Baked Chicken Empanadas Recipe

5 Stars 4 Stars 3 Stars 2 Stars 1 Star 4.9 from 29 reviews
  • Author: Kimberly
  • Prep Time: 25 minutes
  • Cook Time: 20 minutes
  • Total Time: 45 minutes
  • Yield: 12 empanadas
  • Category: Appetizer
  • Method: Baking
  • Cuisine: Latin American
  • Diet: Non-Vegetarian

Description

These Baked Chicken Empanadas are a delicious Latin American appetizer perfect for any occasion. Flaky pie crusts are filled with a savory mixture of shredded chicken, veggies, and cheese, then baked until golden brown. Serve these hand pies with salsa, sour cream, or guacamole for a flavorful snack or party dish.


Ingredients

Filling:

  • 2 cups cooked and shredded chicken breast
  • ½ cup finely chopped onion
  • 1 clove garlic (minced)
  • ½ cup diced red bell pepper
  • ½ tsp ground cumin
  • ½ tsp smoked paprika
  • ¼ tsp chili powder
  • ½ tsp salt
  • ¼ tsp black pepper
  • 2 tbsp olive oil
  • ½ cup shredded cheddar or Monterey Jack cheese
  • 2 tbsp chopped fresh cilantro (optional)

Crust:

  • 1 package (14 oz) refrigerated pie crusts (2 crusts)
  • 1 egg (beaten, for egg wash)

Instructions

  1. Preheat the oven: Preheat the oven to 400°F and line a baking sheet with parchment paper.
  2. Sauté vegetables: In a skillet, sauté onion, garlic, and red bell pepper in olive oil until softened.
  3. Add chicken and spices: Stir in shredded chicken, cumin, paprika, chili powder, salt, and pepper.
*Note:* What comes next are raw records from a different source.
Estimates, from a fitted model

# ML-estimated elastic constant C11 [gigapascals]; ML-estimated formation enthalpy [eV atom⁻¹]; ML-estimated average volume per atom [Å³]; ML-estimated Debye characteristic temperature [K]; ML-estimated highest zone-centre phonon frequency [cm-1]
I4<sub>1</sub>/amd SeI<sub>4</sub> 15.0 0.03 39.7 100 218
cerium oxyfluoride (CeOF) 207 -4.15 15.42 380 425
Mg<sub>3</sub>Mn<sub>4</sub>CdO<sub>12</sub> 305 -2.23 10.12 590 685
YPSe<sub>4</sub> 70 -0.99 26.4 200 466
InHf 172 -0.30 21.6 260 168
FeTa<sub>2</sub>LiBaO<sub>8</sub> 229 -2.86 12.13 420 874
Fd-3m Mn<sub>2</sub>Pr<sub>2</sub>O<sub>7</sub> 291 -2.87 11.75 520 679
rubidium calcium chloride (RbCaCl<sub>3</sub>) 52 -2.62 30.3 230 264
Ta<sub>0.81</sub>Mn<sub>2.19</sub> 243 -0.14 13.15 380 317
Ga<sub>7</sub>Nb<sub>8</sub> 287 -0.38 16.40 410 311
Yb<sub>0.98</sub>Fe<sub>0.02</sub> 26.2 -0.02 40.4 110 121
NiSr 54 -0.04 26.5 200 232
SnMgCl<sub>6</sub> 30.0 -1.54 25.0 210 349
Ba3Fe2Ge3O12 126 -2.38 15.55 370 866
Pt<sub>3</sub>Ce<sub>2</sub> 164 -1.10 21.4 180 173
Sr<sub>3</sub>LiSbO<sub>6</sub> 152 -2.69 13.83 420 728
DyV6Si6 329 -0.57 14.23 630 483
Na<sub>2</sub>Ba<sub>3</sub>Sb<sub>2</sub>Br<sub>3</sub>F<sub>15</sub> 49.5 -2.94 18.27 220 611
GaCu<sub>2</sub>Tm 147 -0.45 16.04 280 214
DyCo2B2C 318 -0.49 10.76 480 1030
Tm<sub>0.96</sub>Te<sub>0.99</sub>S<sub>0.01</sub> 156 -1.59 27.8 170 163
Pt<sub>0.972</sub>Ni<sub>0.028</sub> 343 0.04 15.00 240 197
Fm-3m TaC<sub>0.9212</sub>N<sub>0.0188</sub> 732 -0.74 10.99 590 607
MnSiS<sub>3</sub> 112 -0.95 20.3 290 607
R-3 PtFe<sub>2</sub>O<sub>4</sub> 283 -1.37 10.90 420 687
Sn<sub>2</sub>Ge 83 0.01 29.9 240 234
I4/mmm FeLa<sub>2</sub>Ge<sub>2</sub>Se<sub>4</sub> 99 -1.27 23.4 230 254
W<sub>0.7</sub>Re<sub>0.3</sub> 553 0.01 15.40 370 205
Mn23Ni54In23 142 -0.25 13.88 270 236
Mo0.82Ir0.18 462 -0.06 15.28 390 278
PtMo<sub>4</sub>Si<sub>3</sub> 381 -0.46 14.20 400 461
Co0.42MnGa2.58 172 -0.24 14.55 360 276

Cook briefly, then let cool.
  4. Assemble empanadas: Roll out pie crusts, cut circles, add filling, fold over, and seal edges. Place on baking sheet.
  5. Bake: Brush empanadas with beaten egg and bake for 18-22 minutes until golden brown.
  6. Serve: Let cool slightly before serving. Enjoy with salsa, sour cream, or guacamole.

Notes

  • These can be made ahead and frozen before baking—adjust bake time if baking from frozen.
  • Serve with salsa, sour cream, or guacamole for dipping.